EXERCISE.
Match on the string "virtual" in the entries below and return every matching line.

=== EXERCISE DATA ===

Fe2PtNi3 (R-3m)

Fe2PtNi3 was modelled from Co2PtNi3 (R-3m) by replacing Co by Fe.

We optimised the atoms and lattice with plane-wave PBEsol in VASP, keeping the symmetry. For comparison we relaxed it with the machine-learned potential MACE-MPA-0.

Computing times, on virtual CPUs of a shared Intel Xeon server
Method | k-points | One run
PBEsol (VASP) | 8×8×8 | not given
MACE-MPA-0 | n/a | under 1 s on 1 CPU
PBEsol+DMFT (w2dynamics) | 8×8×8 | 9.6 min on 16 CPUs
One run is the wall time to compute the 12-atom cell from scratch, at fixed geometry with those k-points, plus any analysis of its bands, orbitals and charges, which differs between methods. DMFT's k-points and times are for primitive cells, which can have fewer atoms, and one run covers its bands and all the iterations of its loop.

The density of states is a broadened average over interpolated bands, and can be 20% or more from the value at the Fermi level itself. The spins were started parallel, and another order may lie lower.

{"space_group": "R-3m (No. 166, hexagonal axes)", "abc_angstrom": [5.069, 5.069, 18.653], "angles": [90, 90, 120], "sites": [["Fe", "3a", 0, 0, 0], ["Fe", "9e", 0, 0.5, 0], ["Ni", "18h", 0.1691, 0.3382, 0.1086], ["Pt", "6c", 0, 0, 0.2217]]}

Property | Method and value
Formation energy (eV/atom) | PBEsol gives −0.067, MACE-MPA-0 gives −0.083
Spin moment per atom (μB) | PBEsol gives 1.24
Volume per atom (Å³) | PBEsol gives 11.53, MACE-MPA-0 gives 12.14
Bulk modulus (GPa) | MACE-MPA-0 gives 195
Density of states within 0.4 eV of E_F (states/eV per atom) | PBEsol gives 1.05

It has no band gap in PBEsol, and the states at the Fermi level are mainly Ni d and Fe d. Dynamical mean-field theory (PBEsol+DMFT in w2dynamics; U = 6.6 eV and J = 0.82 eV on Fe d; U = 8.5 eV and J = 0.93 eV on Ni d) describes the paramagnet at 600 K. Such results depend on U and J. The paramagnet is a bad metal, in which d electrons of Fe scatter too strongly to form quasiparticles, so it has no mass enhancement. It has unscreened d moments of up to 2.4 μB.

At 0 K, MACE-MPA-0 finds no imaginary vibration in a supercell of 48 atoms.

===
=== EXERCISE DATA ===

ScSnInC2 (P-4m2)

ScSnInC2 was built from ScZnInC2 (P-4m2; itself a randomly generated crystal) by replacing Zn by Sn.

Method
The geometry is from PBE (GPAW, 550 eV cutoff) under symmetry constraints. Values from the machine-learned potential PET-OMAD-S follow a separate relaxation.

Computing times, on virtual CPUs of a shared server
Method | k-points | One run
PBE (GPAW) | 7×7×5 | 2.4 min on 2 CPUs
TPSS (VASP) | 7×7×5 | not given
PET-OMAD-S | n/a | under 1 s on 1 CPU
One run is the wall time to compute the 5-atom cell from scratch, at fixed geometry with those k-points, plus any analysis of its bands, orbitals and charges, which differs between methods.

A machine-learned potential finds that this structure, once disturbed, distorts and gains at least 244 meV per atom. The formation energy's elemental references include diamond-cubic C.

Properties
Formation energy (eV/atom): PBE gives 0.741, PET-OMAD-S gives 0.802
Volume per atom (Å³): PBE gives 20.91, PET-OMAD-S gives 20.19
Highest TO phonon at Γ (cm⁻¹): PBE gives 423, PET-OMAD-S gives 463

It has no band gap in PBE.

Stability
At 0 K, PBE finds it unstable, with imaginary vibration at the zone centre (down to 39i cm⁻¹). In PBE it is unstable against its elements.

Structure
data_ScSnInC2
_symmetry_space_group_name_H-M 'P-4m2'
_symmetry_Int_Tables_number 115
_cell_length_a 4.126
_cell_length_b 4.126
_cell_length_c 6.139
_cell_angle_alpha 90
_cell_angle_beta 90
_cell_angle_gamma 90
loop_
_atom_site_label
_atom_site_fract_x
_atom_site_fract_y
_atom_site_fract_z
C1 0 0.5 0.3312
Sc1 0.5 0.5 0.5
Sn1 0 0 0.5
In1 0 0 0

===

THE COMPLETED TASK.
Computing times, on virtual CPUs of a shared Intel Xeon server
Computing times, on virtual CPUs of a shared server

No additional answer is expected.